What to do:
A – Using the concert blog excerpt, decide whether each statement agrees with it: (i) the Mogwai concert took place at the Spectrum; (ii) the writer has listened to Mogwai on CD; (iii) the Gazette review can be read online for free. Answer yes or no for each and quote the words that decide it.
B – According to the concert blog excerpt, who is the Montreal Gazette's rock critic?
C – List every song or album title named in the concert blog excerpt.

It was a a great show. There were loads of songs I wanted to hear but didn’t, but I have a whole new appreciation for A Ghost is Born, and they played the material from YHF better than I’d ever heard it done before. True to his promise, they played “California Stars” in the encore part of the set and the crowd was by this time on its feet.

As a sidenote, the Montreal Gazette’s rock critic Jordan Zivitz delivered one of the most gushing reviews of a live show I’ve ever read. Speaking directly to Jeff Tweedy, he says something along the lines of “Jeff, if you can keep this lineup long enough to record another album, I promise to be your manservant for life.” I couldn’t believe it, but it was a review fitting the occasion. I would link to it if I could, but the Gazette is only available online to paid subscribers.

Long live Wilco.

Mogwai at the Spectrum, August 9 2004

This is a band I’ve only ever seen live and have never heard on CD. I saw them last year at the same venue based on their reputation. All I can say is most people should see this band at least once, and be sure to bring earplugs. After last year, there was no way I was going to be without some blockage in my ears because the wall of sound this band produces is, in all my time going to shows, second to none. They produce the most artfully crafted noise I’ve ever heard, though I hesitate to call it noise. Noise just isn’t as artful as Mogwai make it.

At times, their soundscapes are downright terrifying. The last song of the night, one I remember from last year’s show as nearly blowing me off my chair, has parts that get very quiet, and just when you think it can’t get quieter, they explode and more than a few people get rattled by this experience. I did last year but was fully prepared for it this time around.

Honestly, there’s nothing I’ve seen like Mogwai. Nothing. It might be time for me to pick up an album.

Toronto – The Road Trip

I’ve been getting a lot of flak lately for not updating my blog in these past few months, flak I’m actually grateful for. My goal when I started writing this a year ago was to try to get at least 2-3 entries in week, and I haven’t been even close to this in this calendar year. Jeez, I think I’ve only managed 7 entries since the start of the year and this has to change.

Listed records:
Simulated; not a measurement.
{"formula": "Li6MnS4", "space_group": "P4_2/nmc", "property": "refractive index and optical absorption", "method": {"name": "r²SCAN by independent particles, moved to HSE06's gap, without excitons, local fields, phonons or spin–orbit coupling", "program": "dft", "known_error": "We have no test on magnets, and in our tests on 54 other crystals with direct gaps over 1.2 eV, it missed the refractive index measured below the gap by 3% on average."}, "notes": ["In a magnet one shift for all transitions is crude, and those within an ion's own shell, which colour many such crystals, are missing.", "The onsets share the error of HSE06's gap. In our tests on eight chalcogenides of divalent manganese, HSE06 missed the measured gap by 0.3 eV on average, and was about 1 eV too narrow in the one oxide.", "The remaining notes are on the crystal's structure and ground state.", "r²SCAN can choose the wrong magnetic order, or give one to a crystal that really has none."], "caution": "Some of these results are doubtful; see the notes after them.", "structure": {"origin_choice": 2, "cell": {"a": 8.023, "c": 5.772}, "sites": [["Li", "4d", 0.25, 0.25, 0.2143], ["Li", "8f", 0.5234, 0.4766, 0.25], ["Mn", "2a", 0.75, 0.25, 0.75], ["S", "8g", 0.25, 0.0074, 0.4679]], "relaxed_in": "r²SCAN", "starting_structure": "a calculated one from the Materials Project"}, "values": {"refractive_index_at_long_wavelengths": 1.97, "electronic_permittivity": 3.86, "refractive_index_at_589_nm": 2.02, "refractive_index_at_589_nm_by_polarisation": {"across c": 2.03, "along c": 2.0}, "birefringence_at_long_wavelengths": 0.033, "birefringence_at_589_nm": 0.039, "abbe_number": 25, "onset_of_direct_absorption_at_1_per_μm_eV": 4.24, "onset_above_band_gap_eV": 0.38, "onset_of_direct_absorption_at_10_per_μm_eV": 5.33, "direct_absorption_at_589_nm_per_μm": 0, "efficiency_of_an_ideal_solar_cell_0.5_μm_thick_by_direct_absorption_percent": 0.0}, "ground_state": {"method": "r²SCAN", "program": "dft", "energy_above_hull_meV_per_atom": 11, "magnetic_order": "antiferromagnetic"}, "notes_on_the_results": {"notes": ["Every transition is moved up by 0.99 eV, which makes the least direct gap 3.87 eV, as in HSE06. That is also its band gap.", "The transition across r²SCAN's least direct gap is forbidden or nearly so: its Kane energy 2|p|²/m is under 0.01 eV. The first transition at that point whose mean Kane energy is 1 eV or more lies 1.08 eV higher.", "Direct absorption that is under 1 per μm, but can still matter in a thick piece, begins at the least direct gap of 3.87 eV.", "Some polarisation reaches 1 per μm at 4.23 eV, and at 4.39 eV all of them do, a spread of 0.16 eV. By axis, it is first reached at 4.24 eV across c and 4.39 eV along c.", "Up to 11 eV, the mean ε₂, smoothed by 0.1 eV, has peaks of 0.74 at 4.7 eV, 4.7 at 5.9 eV and 8.1 at 8.3 eV.", "The order of its spins splits polarisations that the given structure makes alike, so the spread of the onsets is unsure, and the birefringence may owe something to that order.", "The remaining notes are on the crystal's structure and ground state.", "Learned potentials relaxed some other structures of this formula and put them higher, and DFT didn't calculate them, so one may still be lower.", "Without a U, the gap in r²SCAN of a compound with moments on an open d shell can be several times too narrow."]}, "run_times": {"this_property": ["HSE06 single point with band energies (44 atoms, 12 k-points, bands at 4 k-points, spin-polarised): 56 s on 32 vCPUs (Intel Xeon).", "r²SCAN single point with independent-particle optics (44 atoms, 64 k-points, 283 bands, k·p interpolation between the k-points, spin-polarised): 5.8 min on 16 vCPUs (Intel Xeon).", "r²SCAN single point with independent-particle optics (44 atoms, 64 k-points, 1 k-point for the optics, 94 empty bands, spin-polarised): 88 s on 16 vCPUs (Intel Xeon).", "Together these used 2.4 vCPU-hours."]}}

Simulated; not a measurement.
{"formula": "BaMn(PO4)2", "space_group": "P-3", "property": "electric field gradients and quadrupole couplings", "method": {"name": "r²SCAN+U (U = 1.7 eV on Mn)", "program": "dft", "known_error": "In our tests on 74 crystals, none a known magnet or with a U, 83 quadrupole couplings lay typically 10% from the measured ones, but small ones can be far off, and in four salts with nearly degenerate d orbitals Fe's Mössbauer splittings were mostly 1.6 to 3 times too large."}, "notes": ["The gradients are for atoms at rest. Vzz is the tensor's principal value of largest size. A coupling is the size of eQVzz/h, for the isotope's tabulated quadrupole moment Q (Stone, IAEA, INDC(NDS)-0833, 2021). A site's number counts its element's sites in the structure's order.", "The gradients are those of the magnetic state, whose order, uneven filling of the orbitals or slight distortion can give a site a gradient or an asymmetry that the structure's symmetry forbids. Where it makes a site's atoms differ, the largest is given. An NQR line leaves out the hyperfine field of that order, which would split it.", "The remaining notes are on the crystal's structure and ground state.", "In our tests on oxides, the gap in r²SCAN with a U missed measured ones by 0.5 eV on average, and was about as often too wide as too narrow.", "r²SCAN+U can choose the wrong magnetic order, or give one to a crystal that really has none."], "caution": "The crystal's structure or ground state is in some doubt; see the notes after the results.", "structure": {"cell": {"a": 4.796, "c": 7.639}, "sites": [["Ba", "1a", 0, 0, 0], ["Mn", "1b", 0, 0, 0.5], ["P", "2d", "1/3", "2/3", 0.29], ["O", "2d", "1/3", "2/3", 0.0912], ["O", "6g", 0.0548, 0.3375, 0.3515]], "relaxed_in": "r²SCAN+U (U = 1.7 eV on Mn)", "starting_structure": "a calculated one from the Alexandria database"}, "values": {"sites": {"Ba": {"Vzz_1e21_V_per_m2": 8.87, "asymmetry": 0.0, "isotope": "137Ba", "quadrupole_coupling_size_MHz": 50.6, "highest_NQR_line_MHz": 25.3}, "Mn": {"Vzz_1e21_V_per_m2": -0.96, "asymmetry": 0.0, "Vzz_axis": "along c", "isotope": "55Mn", "quadrupole_coupling_size_MHz": 7.68, "highest_NQR_line_MHz": 2.3}, "P": {"Vzz_1e21_V_per_m2": -2.15, "asymmetry": 0.0}, "O1": {"Vzz_1e21_V_per_m2": 7.42, "asymmetry": 0.0, "isotope": "17O", "quadrupole_coupling_size_MHz": 4.59, "highest_NQR_line_MHz": 1.38}, "O2": {"Vzz_1e21_V_per_m2": 10.9, "asymmetry": 0.42, "isotope": "17O", "quadrupole_coupling_size_MHz": 6.77, "highest_NQR_line_MHz": 1.97}}}, "ground_state": {"method": "r²SCAN+U", "program": "dft", "energy_above_hull_meV_per_atom": 0, "magnetic_order": "ferromagnetic", "kind_of_order_is_decided_in_this_method": false}, "notes_on_the_results": {"notes": ["By Löwdin's projections, Mn's d orbitals hold 4.87 electrons, and dxy + dx²−y² − (dxz + dyz)/2 − dz² is 0.00, with z along the axis of Vzz. These counts move charge from anions to cations, so they compare only between sites with like neighbours, and to about 0.03 electron. A positive imbalance makes Vzz more positive, but uneven p orbitals, which aren't counted, often outweigh it.", "The remaining notes are on the crystal's structure and ground state.", "The magnetic order is undecided, since the lowest states are too close to rank with confidence.", "The gap depends on the order: in r²SCAN+U and on the same k-points, another state, with opposed spins and no net moment, has a gap that is 0.06 eV wider."]}, "run_times": {"this_property": ["r²SCAN+U single point with electric field gradients (12 atoms, 288 k-points, spin-polarised): 17 s on 16 vCPUs (AMD EPYC).", "r²SCAN+U single point (12 atoms, 288 k-points, spin-polarised): 15 s on 16 vCPUs (AMD EPYC).", "Together these used 8.5 vCPU-minutes."]}}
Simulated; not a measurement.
{"formula": "Ba4CaMg", "space_group": "P4/mmm", "property": "surface energy and work function", "of": {"face": "(0 0 1)", "terminations": ["Ba, with Ca at 2.80 Å beneath it as cut", "Ba, with Mg at 2.10 Å beneath it as cut"]}, "method": {"name": "r²SCAN on a slab", "program": "dft", "known_error": "In our r²SCAN tests on four faces of Fe and Ni, work functions were 0.25 to 1.0 eV too low, and Fe's mean surface energy matched measurement; other magnets' are untested."}, "notes": ["The slab was started in the crystal's magnetic order, and no other was tried at the face.", "The surface stress is rough: in our test on one face of a metal, it went from 0.8 to 1.9 N/m with the mesh and the thickness.", "The cut breaks 20.4 Ba–Ba (4.65 to 4.66 Å) bonds per nm², for the two new faces together.", "The slab's two sides differ, so its energy and stress are their means, and any pair of numbers is in the order of the terminations.", "The slab is bare and stoichiometric. A learned potential (PET-OMat) chose its cut and starting positions, from which r²SCAN relaxed it, with its middle held. A reconstruction may have been missed, and no other thickness was tried."], "caution": "Some of these results are doubtful; see the notes after them.", "values": {"mean_surface_energy_J_per_m2": 0.27, "work_function_eV": [2.29, 2.45], "mean_tensile_surface_stress_averaged_over_directions_N_per_m": 0.2, "outer_atoms_move_out_from_slab_middle_A": [{"Ba": -0.07}, {"Ba": 0.0}]}, "structure": {"cell": {"a": 4.433, "c": 16.691}, "sites": [["Ba", "2g", 0, 0, 0.3739], ["Ba", "2h", 0.5, 0.5, 0.1678], ["Ca", "1a", 0, 0, 0], ["Mg", "1d", 0.5, 0.5, 0.5]], "relaxed_in": "r²SCAN", "starting_structure": "a calculated one from the Alexandria database", "slab": {"atoms": 12, "thickness_A": 16.7, "surface_cell": {"a": 4.44, "b": 8.85, "gamma": 90.0}}}, "ground_state": {"method": "r²SCAN", "program": "dft", "energy_above_hull_meV_per_atom": 22, "magnetic_order": "antiferromagnetic"}, "notes_on_the_results": {"notes": ["The atoms of so soft a crystal can stay where the learned potential left them, with forces under the limit, so the outer atoms' moves are unsure.", "The remaining notes are on the crystal's structure and ground state.", "DFT often gives a metal weak moments that the real one lacks, so this one's may not be real.", "In its magnetic order, a distortion shifts atoms by up to 0.02 Å, which is averaged out in the structure that is given."]}, "run_times": {"this_property": ["The learned potential PET-OMat, first guess at the structure, which DFT may not use (12 atoms): 10 s on 4 vCPUs (Intel Xeon).", "The learned potential PET-OMat, screening and relaxations of candidate slabs, 3 runs (at most 96 atoms): from 35 s (1 face) to 2.6 min (13 faces) on 16 vCPUs, summing to 3.9 min.", "r²SCAN relaxation in a fixed cell, 7 runs (spin-polarised, cell with vacuum): from 77 s (12 atoms, 45 k-points, 5 steps) to 27 min (36 atoms, 15 k-points, 5 steps) on 16 vCPUs, summing to 82 min.", "r²SCAN single point, 10 runs (spin-polarised): from 85 s (12 atoms, 91 k-points, cell with vacuum) to 19 min (36 atoms, 28 k-points, cell with vacuum) on 16 vCPUs, summing to 75 min.", "Together these used 43 vCPU-hours.", "These runs were for 7 cuts of its faces together."]}}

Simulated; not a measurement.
{"formula": "RbKGa3", "space_group": "I4/mmm", "property": "orbital make-up of the electronic states", "method": {"name": "r²SCAN, with Löwdin's projections of the states", "program": "our DFT code", "known_error": "In our tests on 61 crystals, our DFT code and VASP agreed within 0.05 eV on a centre and 1 point on a share nine times in ten, but another choice of orbitals often changes a share by 10 to 60% of itself, and typically moves a centre by 0.1 eV, or by 0.3 for an early metal's d and 0.7 for a metal's p."}, "notes": ["Our DFT code projects the states on free atoms' orbitals, made orthogonal by Löwdin's method, and our own script averages over energy, so counts and shares are approximate.", "A shell's centre is the mean energy of the middle 80% of its filled states, over all its element's atoms, and its marks are the means around their 10% and 90% points. Its count includes its share of the bonds, so a formally empty shell has one too.", "Energies are from the valence-band top, and states are counted down to −17 eV. A shell may have gaps between its marks, so its centre is a mean and needn't be a level. Weight in a distant band can pull a mark far out, and the centre too.", "The shares of the highest filled and the lowest empty state are means over any states that are degenerate with them. Those within 0.3 eV can differ, since a flatter band nearby can outweigh that state.", "The rest of the states lies in shells that aren't named, such as most elements' outer s, or in no orbital, as between the atoms. Most metals' empty p shells aren't projected on, so their neighbours' counts and shares take in part of that weight.", "These states are calculated without spin–orbit coupling, which would split Rb 4p."], "caution": "The crystal's structure or ground state is in some doubt; see the notes after the results.", "structure": {"cell": {"a": 6.142, "c": 15.095}, "sites": [["Rb", "4d", 0, 0.5, 0.25], ["K", "4e", 0, 0, 0.3926], ["Ga", "4e", 0, 0, 0.1344], ["Ga", "8i", 0.294, 0, 0]], "relaxed_in": "r²SCAN", "starting_structure": "a calculated one from the Open Quantum Materials Database"}, "values": {"filled_shells": {"Rb 4p": {"electrons_per_atom": 6.0, "centre_eV": -12.94, "lower_mark_eV": -13.1, "upper_mark_eV": -12.8}, "K 3p": {"electrons_per_atom": 6.0, "centre_eV": -16.08, "lower_mark_eV": -16.4, "upper_mark_eV": -15.9}, "Ga 4s": {"electrons_per_atom": 1.2, "centre_eV": -6.0, "lower_mark_eV": -9.9, "upper_mark_eV": -2.7}, "Ga 4p": {"electrons_per_atom": 2.3, "centre_eV": -2.7, "lower_mark_eV": -7.8, "upper_mark_eV": -0.7}}, "shares_within_0.3_eV_of_the_valence_band_top_percent": {"Ga 4p": 81, "Ga 4s": 5, "the rest": 13}, "shares_within_0.3_eV_of_the_conduction_band_bottom_percent": {"Ga 4p": 45, "Ga 4s": 28, "the rest": 27}, "shares_of_the_highest_filled_state_percent": {"Ga 4p": 85, "Ga 4s": 5, "the rest": 10}, "shares_of_the_lowest_empty_state_percent": {"Ga 4p": 84, "the rest": 16}}, "ground_state": {"method": "r²SCAN", "program": "our DFT code", "energy_above_hull_meV_per_atom": 6, "magnetic_order": "none"}, "notes_on_the_results": {"notes": ["The highest energy at which Rb 4p holds most of the states is −12.81 eV, and the next band begins 2.55 eV above that. The highest energy at which K 3p holds most of the states is −15.91 eV, and the next band begins 0.25 eV above that.", "The remaining notes are on the crystal's structure and ground state.", "In r²SCAN, a gap as narrow as this crystal's is often half the real one, or less."]}, "run_times": {"this_property": ["Our DFT code, r²SCAN single point with density of states (10 atoms, 5×5×5 k-mesh, 10×10×10 k-mesh for the density of states): 11 s on 16 vCPUs (AMD EPYC)."]}}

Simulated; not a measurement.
{"formula": "Pt2RhAl", "space_group": "Fmmm", "property": "plasma frequency and Fermi velocity", "method": {"name": "r²SCAN", "program": "The DFT code and BoltzTraP2 26.3.1", "known_error": "In our tests on 28 metals, its plasma frequencies missed the measured ones by 13% in the median and were mostly too high, most of all in the magnets Fe and FeSn, at 1.7 and 2.6 times the measured."}, "notes": ["BoltzTraP2 interpolated the bands from 1963 irreducible k-points. The sums over the Fermi surface are at 300 K, without spin–orbit coupling. The plasma frequency is Drude's, unscreened. All electrons are taken to have one mean free path λ, which isn't calculated. Correlations that make electrons heavier are left out."], "structure": {"cell": {"a": 7.433, "b": 7.668, "c": 8.078}, "sites": [["Pt", "8f", 0.25, 0.25, 0.25], ["Pt", "8h", 0, 0.1973, 0], ["Rh", "8g", 0.3076, 0, 0], ["Al", "8i", 0, 0, 0.2484]], "relaxed_in": "r²SCAN", "starting_structure": "a calculated one from the Alexandria database"}, "values": {"plasma_frequency_eV": 3.58, "rms_fermi_velocity_1e5_m_per_s": 3.52, "resistivity_times_mean_free_path_1e-16_ohm_m2": 14.9, "lowest_plasma_frequency_eV": 3.35, "highest_plasma_frequency_eV": 3.92, "resistivity_times_mean_free_path_along_best_axis_1e-16_ohm_m2": 13.6, "resistivity_times_mean_free_path_along_worst_axis_1e-16_ohm_m2": 16.4}, "ground_state": {"method": "r²SCAN", "program": "dft", "energy_above_hull_meV_per_atom": 9, "magnetic_order": "none"}, "notes_on_the_results": {"notes": ["The plasma frequency is 3.92 eV along c, 3.46 along a and 3.35 along b, with a root mean square of 3.58. On their own k-mesh, these sums have 0.57 states per eV and atom at the Fermi level.", "The resistivity times λ is 13.6 × 10⁻¹⁶ Ω m² along c, 15.1 along a and 16.4 along b, with a harmonic mean of 14.9."]}, "run_times": {"this_property": ["r²SCAN single point with band energies (8 atoms, 432 k-points, bands at 125 k-points): 16 s on 4 vCPUs (AMD EPYC).", "r²SCAN single point with band energies, 7 runs (8 atoms, 432 k-points): from 8 s (bands at 280 k-points) to 16 s (bands at 982 k-points) on 16 vCPUs (AMD EPYC), summing to 79 s.", "BoltzTraP2, band interpolation and Boltzmann transport, 4 runs (8 atoms, 6 bands): from 6 s (125 irreducible k-points) to 26 s (1,963 irreducible k-points) on 4 vCPUs (AMD EPYC), summing to 47 s.", "Together these used 25 vCPU-minutes."]}}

Answers for the exercise:
A –
(i) Yes: "Mogwai at the Spectrum, August 9 2004"
(ii) No: "This is a band I’ve only ever seen live and have never heard on CD."
(iii) No: "the Gazette is only available online to paid subscribers."

B – Jordan Zivitz

C –
A Ghost is Born
YHF
California Stars